(EXTRACTED TEXT)

Right away, the show doesn’t shy away from the noise. Practices feel anarchic, pep talks devolve into shouted confusion, and rugby balls fly in every wrong direction. Fans dubbed the mood “pure chaos,” and they nailed it: there’s no slow build, just full tilt messiness that somehow pulls you in. It’s not sloppy filmmaking, it’s deliberate energy. Director Jang Young‑seok, coming off Taxi Driver 2, keeps things moving fast, trading polish for kinetic urgency.


Underneath the bedlam, though, the real grounding force is the human. Ju Ga‑ram isn’t enthused or heroic at first; he’s uncertain, out of shape, still haunted by the scandal. He’s not coming in with a grand plan—he’s coming in because he’s got nowhere else to go. The actor delivers a nuanced mix of regret, stubborn care, and faint hope. His arrival also stirs up old wounds: Bae I‑ji (Im Se‑mi), his ex of ten years and now the school’s shooting coach, finds her routine disrupted when he reappears—old tension surfaces, awkward regrets hang in the air, and neither handles it gracefully.


Yoon Seong‑joon (Kim Yo‑han) stands out not just as a rugby player, but as a reflection of the show’s themes. A hardworking kid with a chip on his shoulder and a talent complex due to his twin brother’s success, he embodies the quiet drive beneath the chaos. The first episode lets him work mostly in body language: clenched jaw, tired eyes, a mix of resentment and ambition that feels more compelling than any speech.


Plotwise, episode one covers the basics: Ga‑ram reluctantly agrees to coach. The team’s horrendous record is exposed. Wounds from past mistakes are reopened. And there’s a compressed hope: maybe the National Sports Festival is catchable if they try hard enough. Yet the pacing leaves space between mess-ups and near collisions, and there are brief shifts in tone: looks shared in corridors, hesitant conversations. Moments that hint that the real drama isn’t scoreboards but personal growth.


What’s positive here? Emotion lives in the imperfections. The editing doesn’t smooth away mistakes—it highlights them. That’s refreshing. The show trusts that viewers can read faces, interpret jolts of awkward silence, and sense conflict in a sidelong glance. It’s a style choice that pays off with freshness. And performances sell that choice: Kye‑sang holds everything together when things tumble around him. Se‑mi brings quiet steel in her role as both coach and former partner. Kim Yo‑han anchors youthful frustration into something palpable.

(End EXTRACTED TEXT)

*BRIEF*
According to the review of the rugby show's first episode, what job does Bae I‑ji now hold at the school?

(EXCERPTED RECORDS)

Computed values

Ta3GaC2 (P63/mmc), dilute Nb solute
functional: r²SCAN
remark: it replaces Ta
ΔH_soln (at solute saturation): -0.02 eV
volume change of the host lattice: 0.3 Å³ per solute atom

C16 copper dialuminide, single tin impurity atom
functional: r²SCAN
remark: it replaces Al
ΔH_soln (at solute saturation): 0.81 eV
volume change of the host lattice: 8.8 Å³ per solute atom
binding energy E_b of the most strongly bound adjacent solute–vacancy pair: 0.22 eV

inverse perovskite Sc₃InN, dilute O_N center
functional: r²SCAN
ΔH_soln (at solute saturation): 0.00 eV
volume change of the host lattice: -1.1 Å³ per solute atom

CrNiSi (Pnma, #62), single hafnium impurity atom
functional: r²SCAN
remark: it replaces Cr
ΔH_soln (at solute saturation): 0.51 eV
volume change of the host lattice: 7.6 Å³ per solute atom

NiPt₃Si₄ (P2₁/m, #11), single phosphorus impurity atom
functional: r²SCAN
remark: it replaces Si
ΔH_soln (at solute saturation): 0.84 eV
volume change of the host lattice: 0.7 Å³ per solute atom

gamma′-Cu₃Al, single ruthenium impurity atom
functional: r²SCAN
remark: it replaces Cu
ΔH_soln (at solute saturation): 1.01 eV
volume change of the host lattice: 2.8 Å³ per solute atom

CaIrO3 (Cmcm), dilute Al solute
functional: r²SCAN
remark: it replaces Ir
ΔH_soln (at solute saturation): 0.63 eV
volume change of the host lattice: -5.5 Å³ per solute atom

Ru₂Si (Pnma, #62), dilute B_Si center
functional: r²SCAN
ΔH_soln (at solute saturation): 1.20 eV
volume change of the host lattice: -4.7 Å³ per solute atom

rock-salt niobium(III) nitride, dilute Zr_Nb center
functional: r²SCAN
ΔH_soln (at solute saturation): -0.29 eV
volume change of the host lattice: 3.5 Å³ per solute atom

laitakarite (Bi4Se3) (R-3m), dilute Sn solute
functional: r²SCAN+rVV10
remark: it replaces Bi
ΔH_soln (at solute saturation): 0.11 eV
volume change of the host lattice: -4.9 Å³ per solute atom

Ni2Si (Pnma), dilute As solute
functional: r²SCAN
remark: it replaces Si
ΔH_soln (at solute saturation): 0.54 eV
volume change of the host lattice: 3.6 Å³ per solute atom

Ti₄ON₃ (Pm-3m, #221), dilute Hf_Ti center
functional: r²SCAN
ΔH_soln (at solute saturation): 1.47 eV
volume change of the host lattice: 5.3 Å³ per solute atom
binding energy E_b of the most strongly bound adjacent solute–vacancy pair: 0.14 eV

NiB (Cmcm), dilute O solute on B's site
functional: r²SCAN
ΔH_soln (at solute saturation): 5.74 eV
volume change of the host lattice: 5.1 Å³ per solute atom

orthorhombic CoSe2 (Pnnm), dilute Si solute
functional: r²SCAN
remark: it replaces Se
ΔH_soln (at solute saturation): 1.02 eV
volume change of the host lattice: -9.4 Å³ per solute atom

In₃Te₄ (R-3m, #166), single copper impurity atom
functional: r²SCAN+rVV10
remark: it replaces In
ΔH_soln (at solute saturation): 0.77 eV
volume change of the host lattice: -2.2 Å³ per solute atom

Re₃As₇ (Im-3m, #229), single germanium impurity atom
functional: r²SCAN
remark: it replaces As
ΔH_soln (at solute saturation): -0.35 eV
volume change of the host lattice: -1.7 Å³ per solute atom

Calculated properties

We ran r2SCAN with HSE06 band edges on a H interstitial defect in Rb2NaAl6F21 (C2) (Δμ at the growth limit of lowest defect ΔH_f) (remark: By its imaginary polar vibration the perfect crystal would distort at 0 K, and these numbers are for the undistorted form) and found that its formation energy with Fermi level at valence band top (charge +1) is -3.50 eV, its formation energy with Fermi level at valence band top (charge 0) is 3.35 eV and its formation energy with Fermi level at valence band top (charge -1) is 10.27 eV.

We ran r2SCAN+rVV10 with HSE06 band edges on O-site F in Te2SeO7 (Pmn21) (2a site at x = 0, y = 0.1, z = 0.13, in equilibrium with the competing phases the host would decompose into) and found that its formation energy with Fermi level at valence band top (charge +1) is -0.62 eV and its formation energy with Fermi level at valence band top (charge -1) is 2.40 eV.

(End EXCERPTED RECORDS)

*RESULT OF THE TASK*
Shooting coach.